Koppett makes these statements, and others almost as provocative, in Sports Illusion, Sports Reality ( Houghton Mifflin, $13.95), a book for everyone who has any active role in big-time sports, as player, manager, administrator, official or journalist. Beyond question, every journalism school and every university that offers a serious curriculum in sports administration—as opposed to those set up for the sole purpose of providing A's for athletes—should make this book required reading.

Its relevance for the fan may not be quite so strong, but anyone who really wants to understand sports in this country could benefit from reading it.

To Koppett, an amateur is someone who jogs or plays weekend softball. In his view, it's not only misleading but also insulting to call someone who has spent his or her life perfecting a skill—the miler who holds the world record, for example—an amateur. The rules of amateurism evolved in Victorian England, a time when "gentlemen" looked down on working for pay, to a point where the lack of remuneration was elevated to a symbol for moral purity. There was a social stigma associated with receiving money for playing sports. These days it is patently absurd, Koppett writes, to say that a sprinter who is paid with a college scholarship worth thousands of dollars is an amateur and thus eligible for the Olympics, while a judo enthusiast who once did a little instructing for peanuts is a professional and forever tainted.

What to do about it? Simple, Koppett says. Abolish the code of amateurism, which is a cynical fraud anyway. The Olympics could remain amateur, in that no one would be paid for participating, but neither would anyone be barred because he couldn't produce a simon-pure chit. The finest athletes would all be welcome, regardless of their need to make a living at the thing they do best.

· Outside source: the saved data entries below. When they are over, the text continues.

Calculated properties

| crystal | symmetry | case | functional | remark | result |
|---|---|---|---|---|---|
| Ge3C | P63mc | (11-20) surface, 5.5 Å film | DFT (PBE) | - | density of states within about 0.2 eV of the Fermi energy 0.430 states/eV per atom |
| (110)-oriented ordered Zr₀.₅Ti₀.₅Si₂ surface | #22 | 4.2 Å thick | DFT (PBEsol) | doubtful | density of states within about 0.2 eV of the Fermi energy 0.444 states/eV per atom |
| (010)-oriented AlCuNi surface | #8 | 8.2 Å thick | AM05 | - | density of states within about 0.2 eV of the Fermi energy 0.566 states/eV per atom |
| β1-Cu3Al | Fm-3m | (110) surface, 6.2 Å film | DFT (PBE) | - | density of states within about 0.2 eV of the Fermi energy 0.323 states/eV per atom |
| (11-20)-oriented AuNiPdSn surface | #156 | 8.0 Å thick | DFT (PBE) | - | density of states within about 0.2 eV of the Fermi energy 0.572 states/eV per atom |
| WTiC2 | R-3m | (11-20) surface, 9.1 Å film | RPBE | - | density of states within about 0.2 eV of the Fermi energy 0.367 states/eV per atom |
| Fe3MnPtNi | P4mm | (110) surface, 5.4 Å film | DFT (PBEsol) | - | density of states within about 0.2 eV of the Fermi energy 1.182 states/eV per atom; spin polarisation in the vicinity of the Fermi level -47.10 %; largest atomic spin magnetic moment 3.671 μ_B |
| (010)-oriented ordered W₀.₅Mo₀.₅GeSi surface | #8 | 6.6 Å thick | DFT (PBE) | - | density of states within about 0.2 eV of the Fermi energy 0.773 states/eV per atom |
CuB2C8N8 (C2/m) was studied in r2SCAN+D3(BJ), where its volume equals 14.8 Å³/atom.
Within PBEsol, Al1 Ti4 V1 (Amm2, orthorhombic) is found to have a volume of 15.7 Å³/atom.
Within r2SCAN+D3(BJ), Hf2TaSe3Te3 (P1) is found to have a volume of 27.0 Å³/atom.
Within PET-MAD-S 1.6 (machine-learned potential), Ag1 Ba1 Mg2 Zn1 (I4mm, tetragonal) is found to have a volume of 26.1 Å³/atom.
Within SevenNet-l3i5 (machine-learned potential), Cu1 Ta5 (C2/m, monoclinic) (remark: doubtful: it relaxed to a cell whose proportions differ from the given one's by over 8%) is found to have a volume of 17.3 Å³/atom.
ordered Ba₀.₅Sr₀.₅PtTe (Imm2, orthorhombic) was studied in SOGGA, where its volume equals 26.6 Å³/atom.
Br4 I2 Ir1 Li2 (C2/m, monoclinic) was studied in rVV10, where its volume equals 27.2 Å³/atom.
Within rigid-ion Morse (force field), ordered Sr₀.₅Ca₁.₅GeO₄ (Amm2, orthorhombic) is found to have a volume of 12.1 Å³/atom.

Calculated properties

r²SCAN-D4/SMD//B3LYP-D4 predicts that the aqueous cleavage of the Si-O bond of SiF3-OAs(OH)2 (a cluster model of arsenic-doped oxide) by water (helped by H3PO4) (3 further explicit waters, etchant at 1 mol/L, associative path) (remark: this method missed its lab check; the change with temperature is unreliable) has a log10 of the pseudo-first-order Eyring rate constant per bond in s⁻¹ at 80 °C and 1 mol/L etchant of 7.6 and a log10 of the pseudo-first-order Eyring rate constant per bond in s⁻¹ at 160 °C and 1 mol/L etchant of 6.5.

DFT results

Fe2TiO5 (ferric titanate) (Cmc21), ε_[100] = +3%, uniaxial | rigid-ion Morse (force field) | E(ε) − E(0): 6.887 meV per atom | σ (uniaxial, tension positive): 6.552 GPa
Hf2Ta2NbC5 (R-3m), +2% biaxial strain in the (0001) plane | SevenNet-l3i5 (machine-learned potential) | E(ε) − E(0): 14.04 meV per atom | mean in-plane normal stress in the tension-positive convention: 9.372 GPa
SrHfCu10 (P6/mmm), +1.5% biaxial strain in the (10-10) plane, other dimensions held | LDA | E(ε) − E(0): 6.013 meV per atom | mean in-plane normal stress in the tension-positive convention: 4.538 GPa
BC2N (Pmm2), biaxially strained by -2.25% in the (100) plane | SevenNet-0+D3(BJ) (machine-learned potential) | E(ε) − E(0): 16.64 meV per atom | mean in-plane normal stress in the tension-positive convention: -21.13 GPa
ZrTiV2Co4Si4 (Pm), +2% equibiaxial strain in (001), other strain components zero | PET-OMat-S (machine-learned potential) | E(ε) − E(0): 12.41 meV per atom | mean in-plane normal stress in the tension-positive convention: 7.350 GPa
Ba3ZrTi2O9 (P4/mmm), biaxially strained by -0.5% in the (001) plane | PET-MAD-S 1.6 (machine-learned potential) | E(ε) − E(0): 0.722 meV per atom | mean in-plane normal stress in the tension-positive convention: -1.736 GPa
ScSbSe2Te (R3m), ε_[1-100] = +1.5%, uniaxial | MACE-MPA-0+D3(BJ) (machine-learned potential) | E(ε) − E(0): 0.910 meV per atom | σ (uniaxial, tension positive): 0.745 GPa
TiSi3O8 (P3m1), +4.5% equibiaxial strain in (10-10), other strain components zero | SevenNet-l3i5 (machine-learned potential) | E(ε) − E(0): 62.41 meV per atom | mean in-plane normal stress in the tension-positive convention: 10.74 GPa
Mo2SSe3, two-dimensional structure, +2% uniaxial strain along the shortest lattice vector | GFN1-xTB (tight binding) | E(ε) − E(0): 2.870 meV per atom | uniaxial stress (tension positive): 1.392 N/m
ZrSiC2 (R3m), ε_[0001] = +2.25%, uniaxial | WC | E(ε) − E(0): 6.116 meV per atom | σ (uniaxial, tension positive): 6.838 GPa
SrGaGeH (P3m1), biaxially strained by -2% in the (10-10) plane | PBEsol | E(ε) − E(0): 5.174 meV per atom | mean in-plane normal stress in the tension-positive convention: -2.254 GPa
Sc3AlN4 (R-3m), +2% uniaxial strain along [11-20] | PET-OMAD-S (machine-learned potential) | E(ε) − E(0): 4.715 meV per atom | σ (uniaxial, tension positive): 7.075 GPa
CdZnSSe (P3m1), [0001]–[11-20] shear strain: +2.25% | PET-MAD-S 1.6 (machine-learned potential) | E(ε) − E(0): 0.636 meV per atom | σ_shear: 0.381 GPa
Mg2AsI (R3m), biaxially strained by +1.5% in the (0001) plane | LDA | E(ε) − E(0): 3.497 meV per atom | mean in-plane normal stress in the tension-positive convention: 1.192 GPa
WMo2Si6 (C222), ε_[100] = -1%, uniaxial | PET-MAD-S 1.6 (machine-learned potential) | E(ε) − E(0): 1.508 meV per atom | σ (uniaxial, tension positive): -3.677 GPa
Mg4HfTiO8 (P2221), +0.8% biaxial strain in the (001) plane | SevenNet-0 (machine-learned potential) | E(ε) − E(0): 0.865 meV per atom | mean in-plane normal stress in the tension-positive convention: 1.482 GPa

Na4BrCl3 [Pm-3m, #221] was studied in PBEsol, where its bulk modulus B0 equals 25 GPa.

Formula  Space group  Case  Functional  Result
rhombohedral ZnMgLi2N2  R3m  -  r2SCAN+D4  lowest ω_opt(Γ) (< 0 if imaginary) 205.4 cm⁻¹; ⟨ε∞⟩ 5.272; zero-frequency electronic refractive index (directional average) 2.296
cubic Zr3MgN  Pm-3m  -  N12  lowest ω_opt(Γ) (< 0 if imaginary) 201.9 cm⁻¹
hexagonal Mn2Ge  P6_3/mmc  -  DFT (PBEsol)  lowest ω_opt(Γ) (< 0 if imaginary) -54.78 cm⁻¹
Ga7P3As3Sb  R3m  +2.4% uniaxial strain along [0001], other dimensions held  DFT (PBEsol)  lowest ω_opt(Γ) (< 0 if imaginary) 33.53 cm⁻¹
First-principles data

According to a mean-field microkinetic model on rev-vdW-DF2 (worse than guessing on published processes), thermal ALD of Mo3Si on Si-terminated Mo3Si(110) from Mo((CH3)3CN)2(N(CH3)2)2, then SiH4 (doses: 10 Pa for 2 s then 100 Pa for 10 s, with 5 s purges) (remark: this model missed its lab check; growth from the precursor alone may be false; the model has no sink for the precursor's carbon, so any that stays limits growth; saturation is unsure, as dense layers rebuild the surface; unlimited, CVD-like growth from an endless supply of gas, off the film's composition, with solid Si3N4 favoured; the precursor alone deposits more if its residues can form a compound) has a net number of Mo atoms deposited per unit area per cycle at 300 °C of 0.92 atoms/nm² and a net number of Si atoms deposited per unit area per cycle at 300 °C of 1.8 atoms/nm².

First-principles data

alpha-quartz SiO2 [P3221], interstitial F next to interstitial H, charge +1, spin 1/2, about C1 symmetry, nucleus: O with 2 Si at 1.69 to 1.81 Å, with the most spin / DFT-HSE06 (remark: HSE06, which gave the structure, may spread the hole too far) / p-orbital spin population in the atom's PAW sphere: 0.655 electrons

While Koppett's cure for shamateurism is one of the most striking and admirable things he has to say in Sports-Illusion, Sports Reality, it's not the principal subject of the book, which is a detailed study of big-money spectator sports from every conceivable angle. It begins with a point-by-point analysis of sports as a business. There's nothing very startling here, but it's all solid information. This is followed by an examination of sports journalism, which should be instructive to any young reporter and a few old ones—especially the chapters on reporting technique and sportswriting ethics.

Along the way, Koppett propounds some intriguing—and, in many cases, doubtlessly valid—notions. There is, for example, "sports-think," the American tendency to make analogies between the playing field and the real world. And these analogies are dangerous, says Koppett: "In sports, of course, victory in the contest is an end in itself: there is nothing beyond it, except the next game or the next season. So a sports-loving culture, steeped in sports-think, starts to follow the contest for [political] power in contest terms, rather than in terms of what the winner will do later." And if this sort of thinking becomes the norm in the U.S., Koppett seems to suggest, there goes the old ball game.

Some of Koppett's proposals, I confess, seem a bit naive, notably his formula for determining collegiate eligibility, based solely on an athlete's genuine progress toward a degree. It sounds fine except that it assumes a universal reluctance on the part of college presidents to compromise academic integrity by granting phony degrees. I wonder about that.

As Koppett's title clearly indicates, he's mainly concerned with identifying and explaining the illusions in American sport, including the grand one that underlies it: that the result of a game matters. If you've ever wondered why you believe that, as I certainly have, then this book may help you find the answer. And for those of you who hope to spend your lives profiting from that illusion, this can be your basic text.